Consumer direct net sales which include our branded retail stores and e-commerce site increased 95.8% during the first quarter to $23.1 million from $11.8 million in the prior year period. The growth in our consumer direct segment is attributable to the expansion of our retail stores which totaled 49 at the end of the first quarter of 2009 compared to 18 retail stores at the end of the first quarter of 2008. Our total square footage at the end of the first quarter was 88,700 square feet compared to 31,900 total square feet at the end of the first quarter of 2008.

Nothing short of fantastic….

For the rest of the year:

While it is still early in the year, we are optimistic that the earnings from these favorable trends will offset the impact as the increase in the effective tax rate and the stock-based compensation accounting method change. Therefore, we continue to expect that the company’s 2009 earnings per share will be between $1.73 and $1.81 per share with an encouraging outlook, thanks to the improved sales order trends.

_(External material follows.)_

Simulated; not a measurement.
{"formula": "AgNbO(SeO3)2", "space_group": "Cmcm", "property": "infrared spectrum", "method": {"name": "r²SCAN+rVV10, from the harmonic vibrations at Γ and the Born charges, with the response to a field in r²SCAN", "program": "dft", "known_error": "In our tests of r²SCAN on 200 measured infrared and Raman lines of 41 crystals, half of the frequencies were within 1.6% and nine in ten within 7%, soft ones worst, but no intensity was compared with a measurement."}, "notes": ["By symmetry, the optical modes are 8Ag + 8B1g + 5B2g + 6B3g, seen in Raman spectra alone; 9B1u + 11B2u + 9B3u, seen in infrared spectra alone; and 7Au, seen in neither.", "Only a few kinds of bond are examined in naming a mode's motion, so it may also stretch others.", "The lines are at their harmonic, transverse frequencies, and a negative one is imaginary. Stability away from Γ wasn't calculated. Intensities are areas, averaged over directions and for a mole of the formula as it's written. A relative one has the largest as 100, and is null where symmetry forbids the line. Brackets give the direction of the field that is absorbed. Only the main shares of the kinetic energy are given.", "The remaining notes are on the crystal's structure and ground state.", "r²SCAN+rVV10 puts Cu's and Ag's filled d levels too high, so such a compound's gap is typically 0.8 to 1.5 eV too narrow, and can close."], "caution": "Some of these results are doubtful; see the notes after them.", "values": {"infrared_active_lines": 29, "strongest_line_cm-1": null, "as_calculated_for_the_unstable_structure": {"strongest_line_cm-1": 691, "its_intensity_km_per_mol": 2655, "total_intensity_km_per_mol": 14949, "highest_polar_longitudinal_frequency_cm-1": 880, "lines": [{"frequency_cm-1": -113, "symmetry": "B1u (∥ c)", "relative_intensity": 79, "raman_active": false, "kinetic_energy": "Nb 76%, O 15%", "motion": "stretches Nb–O"}, {"frequency_cm-1": 37, "symmetry": "B1u (∥ c)", "relative_intensity": 1, "raman_active": false, "kinetic_energy": "Ag 93%"}, {"frequency_cm-1": 46, "symmetry": "B2g", "relative_intensity": null, "raman_active": true, "kinetic_energy": "O 94%", "motion": "turns SeO₃ groups"}, {"frequency_cm-1": 50, "symmetry": "B2u (∥ b)", "relative_intensity": 0, "raman_active": false, "kinetic_energy": "Ag 79%"}, {"frequency_cm-1": 60, "symmetry": "Au", "relative_intensity": null, "raman_active": false, "kinetic_energy": "Ag 64%, Se 22%"}, {"frequency_cm-1": 62, "symmetry": "B3u (∥ a)", "relative_intensity": 0, "raman_active": false, "kinetic_energy": "Ag 49%, Nb 19%, O 16%"}, {"frequency_cm-1": 73, "symmetry": "B1g", "relative_intensity": null, "raman_active": true, "kinetic_energy": "O 52%, Se 48%", "motion": "shifts SeO₃ groups"}, {"frequency_cm-1": 80, "symmetry": "Au", "relative_intensity": null, "raman_active": false, "kinetic_energy": "Se 31%, O 25%, Ag 23%"}, {"frequency_cm-1": 82, "symmetry": "B2u (∥ b)", "relative_intensity": 1, "raman_active": false, "kinetic_energy": "Ag 57%, Se 21%, O 16%"}, {"frequency_cm-1": 88, "symmetry": "B1u (∥ c)", "relative_intensity": 4, "raman_active": false, "kinetic_energy": "Ag 60%, O 29%"}, {"frequency_cm-1": 118, "symmetry": "B1g", "relative_intensity": null, "raman_active": true, "kinetic_energy": "O 87%", "motion": "turns SeO₃ groups"}, {"frequency_cm-1": 128, "symmetry": "B1u (∥ c)", "relative_intensity": 28, "raman_active": false, "kinetic_energy": "Nb 55%, O 23%"}, {"frequency_cm-1": 130, "symmetry": "Ag", "relative_intensity": null, "raman_active": true, "kinetic_energy": "Se 80%, O 20%", "motion": "shifts SeO₃ groups"}, {"frequency_cm-1": 133, "symmetry": "B3u (∥ a)", "relative_intensity": 0, "raman_active": false, "kinetic_energy": "O 52%, Se 34%", "motion": "shifts SeO₃ groups"}, {"frequency_cm-1": 143, "symmetry": "B2u (∥ b)", "relative_intensity": 4, "raman_active": false, "kinetic_energy": "Se 38%, Ag 29%, O 21%"}, {"frequency_cm-1": 152, "symmetry": "Au", "relative_intensity": null, "raman_active": false, "kinetic_energy": "O 66%"}, {"frequency_cm-1": 172, "symmetry": "B3u (∥ a)", "relative_intensity": 0, "raman_active": false, "kinetic_energy": "O 83%", "motion": "turns SeO₃ groups"}, {"frequency_cm-1": 174, "symmetry": "Au", "relative_intensity": null, "raman_active": false, "kinetic_energy": "O 65%, Nb 32%", "motion": "turns SeO₃ groups"}, {"frequency_cm-1": 176, "symmetry": "B3g", "relative_intensity": null, "raman_active": true, "kinetic_energy": "Se 63%, O 37%", "motion": "shifts SeO₃ groups"}, {"frequency_cm-1": 177, "symmetry": "B2g", "relative_intensity": null, "raman_active": true, "kinetic_energy": "Se 56%, O 44%", "motion": "shifts SeO₃ groups"}, {"frequency_cm-1": 185, "symmetry": "B2u (∥ b)", "relative_intensity": 7, "raman_active": false, "kinetic_energy": "O 51%, Nb 26%, Se 23%"}, {"frequency_cm-1": 201, "symmetry": "B3u (∥ a)", "relative_intensity": 11, "raman_active": false, "kinetic_energy": "O 64%, Se 29%"}, {"frequency_cm-1": 204, "symmetry": "B1u (∥ c)", "relative_intensity": 25, "raman_active": false, "kinetic_energy": "O 75%", "motion": "turns SeO₃ groups"}, {"frequency_cm-1": 211, "symmetry": "Ag", "relative_intensity": null, "raman_active": true, "kinetic_energy": "Se 54%, O 46%", "motion": "shifts SeO₃ groups"}, {"frequency_cm-1": 213, "symmetry": "B1g", "relative_intensity": null, "raman_active": true, "kinetic_energy": "Se 67%, O 33%"}, {"frequency_cm-1": 217, "symmetry": "B2u (∥ b)", "relative_intensity": 2, "raman_active": false, "kinetic_energy": "O 77%", "motion": "turns SeO₃ groups"}, {"frequency_cm-1": 228, "symmetry": "Ag", "relative_intensity": null, "raman_active": true, "kinetic_energy": "O 71%, Se 29%", "motion": "turns SeO₃ groups"}, {"frequency_cm-1": 251, "symmetry": "B3g", "relative_intensity": null, "raman_active": true, "kinetic_energy": "O 100%", "motion": "turns SeO₃ groups"}, {"frequency_cm-1": 267, "symmetry": "B1g", "relative_intensity": null, "raman_active": true, "kinetic_energy": "O 83%, Se 17%"}, {"frequency_cm-1": 275, "symmetry": "B2g", "relative_intensity": null, "raman_active": true, "kinetic_energy": "O 100%"}, {"frequency_cm-1": 302, "symmetry": "Au", "relative_intensity": null, "raman_active": false, "kinetic_energy": "O 81%, Nb 17%"}, {"frequency_cm-1": 306, "symmetry": "B3u (∥ a)", "relative_intensity": 37, "raman_active": false, "kinetic_energy": "O 45%, Nb 42%"}, {"frequency_cm-1": 317, "symmetry": "B1u (∥ c)", "relative_intensity": 9, "raman_active": false, "kinetic_energy": "O 76%"}, {"frequency_cm-1": 321, "symmetry": "B2u (∥ b)", "relative_intensity": 11, "raman_active": false, "kinetic_energy": "Nb 50%, O 32%, Se 17%"}, {"frequency_cm-1": 355, "symmetry": "Ag", "relative_intensity": null, "raman_active": true, "kinetic_energy": "O 95%"}, {"frequency_cm-1": 355, "symmetry": "B3g", "relative_intensity": null, "raman_active": true, "kinetic_energy": "O 96%", "motion": "turns SeO₃ groups"}, {"frequency_cm-1": 357, "symmetry": "B3u (∥ a)", "relative_intensity": 6, "raman_active": false, "kinetic_energy": "O 92%", "motion": "bends SeO₃ groups"}, {"frequency_cm-1": 367, "symmetry": "B1g", "relative_intensity": null, "raman_active": true, "kinetic_energy": "O 69%, Se 31%", "motion": "bends SeO₃ groups"}, {"frequency_cm-1": 376, "symmetry": "B1u (∥ c)", "relative_intensity": 55, "raman_active": false, "kinetic_energy": "O 67%, Se 21%"}, {"frequency_cm-1": 386, "symmetry": "B2g", "relative_intensity": null, "raman_active": true, "kinetic_energy": "O 69%, Se 31%"}, {"frequency_cm-1": 388, "symmetry": "B2u (∥ b)", "relative_intensity": 14, "raman_active": false, "kinetic_energy": "O 93%", "motion": "bends SeO₃ groups"}, {"frequency_cm-1": 393, "symmetry": "Au", "relative_intensity": null, "raman_active": false, "kinetic_energy": "O 65%, Se 23%", "motion": "bends SeO₃ groups"}, {"frequency_cm-1": 400, "symmetry": "B3u (∥ a)", "relative_intensity": 0, "raman_active": false, "kinetic_energy": "O 52%, Se 34%", "motion": "bends SeO₃ groups"}, {"frequency_cm-1": 414, "symmetry": "B3g", "relative_intensity": null, "raman_active": true, "kinetic_energy": "O 76%, Se 24%", "motion": "bends SeO₃ groups"}, {"frequency_cm-1": 422, "symmetry": "B1g", "relative_intensity": null, "raman_active": true, "kinetic_energy": "O 100%", "motion": "bends SeO₃ groups"}, {"frequency_cm-1": 425, "symmetry": "B1u (∥ c)", "relative_intensity": 71, "raman_active": false, "kinetic_energy": "O 97%", "motion": "stretches Nb–O"}, {"frequency_cm-1": 426, "symmetry": "Ag", "relative_intensity": null, "raman_active": true, "kinetic_energy": "O 89%", "motion": "bends SeO₃ groups"}, {"frequency_cm-1": 433, "symmetry": "B2u (∥ b)", "relative_intensity": 3, "raman_active": false, "kinetic_energy": "O 63%, Se 23%", "motion": "bends SeO₃ groups"}, {"frequency_cm-1": 472, "symmetry": "Ag", "relative_intensity": null, "raman_active": true, "kinetic_energy": "O 99%"}, {"frequency_cm-1": 478, "symmetry": "B2u (∥ b)", "relative_intensity": 17, "raman_active": false, "kinetic_energy": "Nb 59%, O 41%"}, {"frequency_cm-1": 551, "symmetry": "Au", "relative_intensity": null, "raman_active": false, "kinetic_energy": "O 91%", "motion": "stretches Se–O antisymmetrically"}, {"frequency_cm-1": 552, "symmetry": "B1u (∥ c)", "relative_intensity": 29, "raman_active": false, "kinetic_energy": "O 90%", "motion": "stretches Se–O antisymmetrically"}, {"frequency_cm-1": 599, "symmetry": "B2g", "relative_intensity": null, "raman_active": true, "kinetic_energy": "O 93%", "motion": "stretches Se–O antisymmetrically"}, {"frequency_cm-1": 634, "symmetry": "B3g", "relative_intensity": null, "raman_active": true, "kinetic_energy": "O 95%", "motion": "stretches Se–O antisymmetrically"}, {"frequency_cm-1": 668, "symmetry": "B1g", "relative_intensity": null, "raman_active": true, "kinetic_energy": "O 87%", "motion": "stretches Se–O antisymmetrically"}, {"frequency_cm-1": 674, "symmetry": "B3u (∥ a)", "relative_intensity": 27, "raman_active": false, "kinetic_energy": "O 86%", "motion": "stretches Se–O"}, {"frequency_cm-1": 691, "symmetry": "B2u (∥ b)", "relative_intensity": 100, "raman_active": false, "kinetic_energy": "O 85%", "motion": "stretches Se–O antisymmetrically"}, {"frequency_cm-1": 790, "symmetry": "Ag", "relative_intensity": null, "raman_active": true, "kinetic_energy": "O 85%, Se 15%", "motion": "stretches Se–O antisymmetrically"}, {"frequency_cm-1": 825, "symmetry": "B2u (∥ b)", "relative_intensity": 0, "raman_active": false, "kinetic_energy": "O 89%", "motion": "stretches Se–O"}, {"frequency_cm-1": 847, "symmetry": "B3u (∥ a)", "relative_intensity": 16, "raman_active": false, "kinetic_energy": "O 87%", "motion": "stretches Se–O"}, {"frequency_cm-1": 856, "symmetry": "B1g", "relative_intensity": null, "raman_active": true, "kinetic_energy": "O 89%", "motion": "stretches Se–O"}, {"frequency_cm-1": 864, "symmetry": "Ag", "relative_intensity": null, "raman_active": true, "kinetic_energy": "O 95%", "motion": "stretches Se–O symmetrically"}, {"frequency_cm-1": 915, "symmetry": "B3g", "relative_intensity": null, "raman_active": true, "kinetic_energy": "O 97%", "motion": "stretches Nb–O"}]}}, "structure": {"cell": {"a": 10.691, "b": 7.748, "c": 7.288}, "sites": [["Ag", "4a", 0, 0, 0], ["Nb", "4b", 0, 0.5, 0], ["Se", "8g", 0.2127, 0.2351, 0.25], ["O", "4c", 0, 0.5829, 0.25], ["O", "8g", 0.1462, 0.0406, 0.25], ["O", "16h", 0.1318, 0.3287, 0.0665]], "relaxed_in": "r²SCAN+rVV10", "starting_structure": "a measured one from the Crystallography Open Database"}, "ground_state": {"method": "r²SCAN+rVV10", "program": "dft", "energy_above_hull_meV_per_atom": 0, "magnetic_order": "none"}, "notes_on_the_results": {"notes": ["No line or strength counts as a value, since the structure is unstable.", "The Born charges, as means over directions and each element's atoms, are 1.27 for Ag, 8.06 for Nb, 3.59 for Se and −2.36 for O. A line's dipole needn't follow from the mean Born charges, since their principal values run from 0.78 to 1.80 for Ag, from 6.38 to 11.12 for Nb, from 2.56 to 4.17 for Se and from −7.56 to −0.99 for O.", "An imaginary frequency means that in r²SCAN+rVV10 the crystal would distort along that vibration. Moving the atoms along the vibration at 113i cm⁻¹ would lower the space group to Cmc2_1."]}, "run_times": {"this_property": ["r²SCAN+rVV10 finite-difference Γ-point phonons with their ground state (22 atoms, 48 k-points): 2.2 min on 16 vCPUs (AMD EPYC).", "r²SCAN DFPT permittivity and Born charges with their ground state (22 atoms, 48 k-points, further k-points of its own for the field's response): 42 s on 16 vCPUs (AMD EPYC).", "Together these used 47 vCPU-minutes."]}}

Now it trades at $20 a share or 11 times the low end of their estimates. Cash per share has risen to $2.92 and debt remains a non issue.

Did I buy some back then? No. Am I kicking myself? Yes. Is there a natural instinct to go buy some today because of the this missed chance? Yes. Will I? No. Before you do something rash when investing, stop, take a breath and look at what you did do.

What did I buy instead of True? In the Feb/March time frame I bought General Growth Properties (GGWPQ) (avg. $.49/today $1.02), RHI Enterntainment (RHIE)(avg. $2.02/today $3.44), Dow Chemical (DOW) (avg. $7.25/today $15).

Note: Dow Chemical shares have been owned for years and avg. cost for all shares is different, the cost referenced reflect just those shares bought in the mentioned time period for comparison.

So on an apples to apples comparison, we are doing just fine. Am I still upset that the cash I have sitting in the account was not put to use in True? Yup. But, looking back at what I did do diminishes that angst and DOES give me confidence that I am finding great value picks out there, even if I do not always pull the trigger for whatever reason.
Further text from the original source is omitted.